Stephen Ives
Founder / Executive Producer / Director / Writer
Founder / Executive Producer / Director / Writer
Over the course of his three decade career, Emmy Award winning writer and director Stephen Ives has established himself as one of the nation’s leading documentary filmmakers. His landmark series The West was one of the most-watched PBS programs of all time. In 1987, Ives began a decade-long collaboration with Ken Burns as a co-producer of a history of the United States Congress and a consulting producer on the groundbreaking series The Civil War and Baseball.

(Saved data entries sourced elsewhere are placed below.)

These calculated values have been blurred a little, so none is exact.

Estimated segregation energy (from the interior of Ge) for Na in an interfacial interstitial site of the Ge-on-Si(110) heterostructure (sheet concentration of 1.59×10¹⁴ atoms/cm²) (approximate DFT-HSE06): about 0.02 eV.
With the approximate DFT-r2SCAN functional, the transition level above valence band (-1/-2) for the Ge–Cl complex (GeAl–ClO) in α-alumina works out to 6.73 eV.
Going by approximate DFT-HSE06, the transition level below conduction band (0/-1) for B on Al's site next to Ca on Al's site in wurtzite AlN (P63mc) should be 3.9 eV.
The approximate DFT-HSE06 data give the binding energy (positive if they attract) (Fermi level at the valence band's top) for the O–Al complex (ON–AlSi) in β-silicon nitride as about 0.48 eV.
System: Be on C's site next to Ge on C's site in C (Fd-3m); functional: approximate DFT-r2SCAN; lowest energy found relative to the nearest pair (charge -2, 2.52 Å apart): about -1.7 eV.
Q: What is the approximate r²SCAN+rVV10 work of separation for the CoGa(110)/AlGaN2(100) [wurtzite (11-20)] interface (remark: this method failed a lab check: work of separation)? A: 1.29 J/m².
For the electron barrier from the first layer into the second of the junction between InP and In0.6875Al0.3125P, pseudomorphic on InP(001), approximate HSE06 + spin-orbit coupling yields 0.42 eV.
Next is the O–Cl complex (O_i–Cl_O) in alpha-alumina (remark: at or just beyond a band edge in HSE06), where approximate DFT-r2SCAN puts the transition level above valence band (-1/-3) at about 7.8 eV.
When interfacial Cl_i in Si0.5Ge0.5/Si(111) (sheet concentration of 0.65×10¹⁴ atoms/cm²) (remark: the alloy is an ordered stand-in) is treated with approximate DFT-r2SCAN, the segregation energy (from the interior of Si0.5Ge0.5) is about 0.0 eV.
Applied to C migration by the vacancy mechanism in HfO2 (Pca21, polar orthorhombic, on O's site, paired with a vacancy of O, charge 0), approximate DFT-HSE06 gives the migration barrier (along [0 0 1]) as 1.6 eV.
For the segregation energy at the deepest site of Tl in Rh at 500 K, approximate DFT-r2SCAN yields -1.2 eV.
For the C–C complex (CO–CO) in o-hafnium oxide (Pca2_1, orthorhombic) (remark: the host may rearrange around C_O–C_O(+6); C_O–C_O(+6) may not be converged; C_O–C_O(+4) may not be converged; a level of C_O–C_O may be missing), the transition level above valence band (+6/+4) expected from approximate PBE0 is about 2.40 eV.
Note on He interstitial migration in zirconia (P2_1/c, monoclinic, monoclinic, q=0): migration barrier (within the (1 0 0) plane) with approximate DFT-HSE06 is about 2.12 eV.
Approximate DFT-r2SCAN | Si migration by the interstitial mechanism in WSe2 (P63/mmc, bulk 2H, charge 0) | migration barrier (within the (0 0 1) plane) | 1.4 eV
Going by approximate r²SCAN+rVV10, the work of separation for the Mo(110)/SrSn(010) interface should be 1.68 J/m².

We used a machine-learned model to estimate what the named method would give for every value below; these are not calculations or measurements. Some random noise has been added.

The work of separation (relaxed, with the impurity staying on whichever surface gives the lower energy) that surrogate r2SCAN assigns to the Ni(111)/rutile-type RuO2(110) interface after the addition of S at 3.8 atoms per nm² (remark: not checked against measurements) is about 1.1 J/m2.
When a single Fe interstitial placed at the Rh2Ge (Co2Si type)-on-Ge(111) interface (remark: an idealized interface) is treated with surrogate r2SCAN, the segregation energy per dopant atom is -2.5 eV.
For the Re(0001)/wurtzite-type ZnO(10-10) interface with 2/3 ML of Cl (remark: not checked against measurements), the relaxed work of adhesion at the surrogate r2SCAN level of theory is about 0.03 J/m2.
For Sb(0001) bonded to Ta2C(01-11) (anti-CdI2 structure) with a sheet density of 3.3e14 F atoms per cm² in between (remark: this method has passed no lab check, and failed one on pairs that react), we find the surrogate r2SCAN+rVV10 impurity-modified work of separation to be 0.9 J/m2.
Based on surrogate r2SCAN+rVV10, the work of separation after relaxation for an overlayer of TiN(001) on C-ended W2C(110) (ζ-Fe2N structure) with a sheet density of 1.1e15 F atoms per cm² at the buried interface (remark: this method has passed no lab check, and failed one on pairs that react) is estimated at about 1.73 J/m².
Our surrogate HSE06 estimate of the cumulative binding energy for the dopant-decorated vacancy CSn3V in Ge (remark: all defects neutral) is 2.1 eV.
Estimates for ideal, clean interfaces

estimated r2SCAN+rVV10 gives cubic AlSb(111)B covered by cubic BN(111)B a work per unit area to separate the interface into two free surfaces of 2.2 J/m².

Rough figures, taken from calculations and perturbed at random

compound & space group & system & functional & remark & result \\
\hline
α-quartz SiO2 & P3221 & Mg–As defect pair (MgSi–AsSi) & approximate DFT-HSE06 & As_Si–Mg_Si(-3) has rearranged away from the named sites; the host may rearrange around As_Si–Mg_Si(-3); As_Si–Mg_Si(-3) may not be converged & binding energy Eb for As_Si (q = -1) + Mg_Si (q = -2) ⇌ (As_Si–Mg_Si) (q = -3) (isolated defects minus complex) -1.32 eV \\
cubic diamond (C) & - & H–Si defect pair (H_i–Si_C) & approximate DFT-HSE06 & Si_C–H_i(0) is lower with its parts further apart & binding energy Eb for neutral defects (isolated defects minus complex) -0.52 eV \\
HfZrO4 & Pc & La–Ga defect pair (LaZr–GaHf), chemically ordered alloy & approximate DFT-HSE06 & the host may rearrange around Ga_Hf–La_Zr(0) & binding energy Eb for neutral defects (isolated defects minus complex) 1.49 eV \\
cubic Y2O3 & Ia-3 & Ge on Y's site next to interstitial O & approximate DFT-HSE06 & Ge_Y–O_i(-1) is lower with its parts further apart & binding energy Eb for Ge_Y (q = +1) + O_i (q = -2) ⇌ (Ge_Y–O_i) (q = -1) (isolated defects minus complex) 0.05 eV \\
h-BN & P63/mmc & vacancy–O defect pair (VB–ON) & approximate DFT-HSE06 & v_B can rearrange into a lower defect & binding energy Eb for O_N (q = +1) + Vac_B (q = -2) ⇌ (O_N–Vac_B) (q = -1) (isolated defects minus complex) 5.62 eV \\
MgO & Fm-3m & B on Mg's site next to Na on Mg's site & approximate DFT-HSE06 & - & binding energy Eb for B_Mg (q = 0) + Na_Mg (q = -1) ⇌ (B_Mg–Na_Mg) (q = -1) (isolated defects minus complex) -0.15 eV \\
monoclinic ZrO2 & P21/c & vacancy–Nb defect pair (VZr–NbZr) & approximate DFT-HSE06 & the host may rearrange around Nb_Zr–v_Zr(+1); the host may rearrange around v_Zr(0); v_Zr can rearrange into a lower defect & binding energy Eb for Fermi level at the host's own trapped hole's level (isolated defects minus complex) 0.32 eV \\
bixbyite In2O3 & - & W–Hf defect pair (WIn–HfIn) & approximate DFT-HSE06 & Hf_In–W_In(+4) may not be converged & binding energy Eb for Hf_In (q = +1) + W_In (q = +3) ⇌ (Hf_In–W_In) (q = +4) (isolated defects minus complex) -0.98 eV \\
monoclinic HfO2 & - & Ti–N defect pair (TiHf–NO) & approximate DFT-HSE06 & - & binding energy Eb for neutral defects (isolated defects minus complex) 0.16 eV \\
diamond cubic Si & - & vacancy–P defect pair (VSi–PSi) & approximate DFT-HSE06 & - & binding energy Eb for neutral defects (isolated defects minus complex) 1.83 eV \\
wurtzite GaN & - & H–P defect pair (H_i–P_N) & approximate DFT-HSE06 & - & binding energy Eb for Fermi energy at the valence band edge (isolated defects minus complex) -0.14 eV \\
alpha-Al2O3 & - & vacancy–Y defect pair (VAl–YAl) & approximate DFT-HSE06 & Y_Al–v_Al can rearrange into a lower defect; v_Al can rearrange into a lower defect & binding energy Eb for neutral defects (isolated defects minus complex) 1.13 eV \\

After the premiere of The West, Ives produced a profile of the Cornerstone Theater Company, which aired on HBO in the fall of 1999, and Amato: A Love Affair with Opera, which aired on PBS in 2001 and earned him a nomination from the Directors Guild of America for Outstanding Directorial Achievement. His profile of 1930s thoroughbred Seabiscuit (American Experience, 2003) won multiple Emmy Awards, and his PBS series Reporting America At War, was described by the Los Angeles Times as “television that matters…a visual document of power and clarity.” His other films for American Experience include Lindbergh, Las Vegas, New Orleans, Kit Carson, Roads to Memphis, Panama Canal, Custer’s Last Stand, Grand Coulee Dam, 1964, Sealab, and The Big Burn. His writing on the series The Great War received an award from the Writers Guild of America.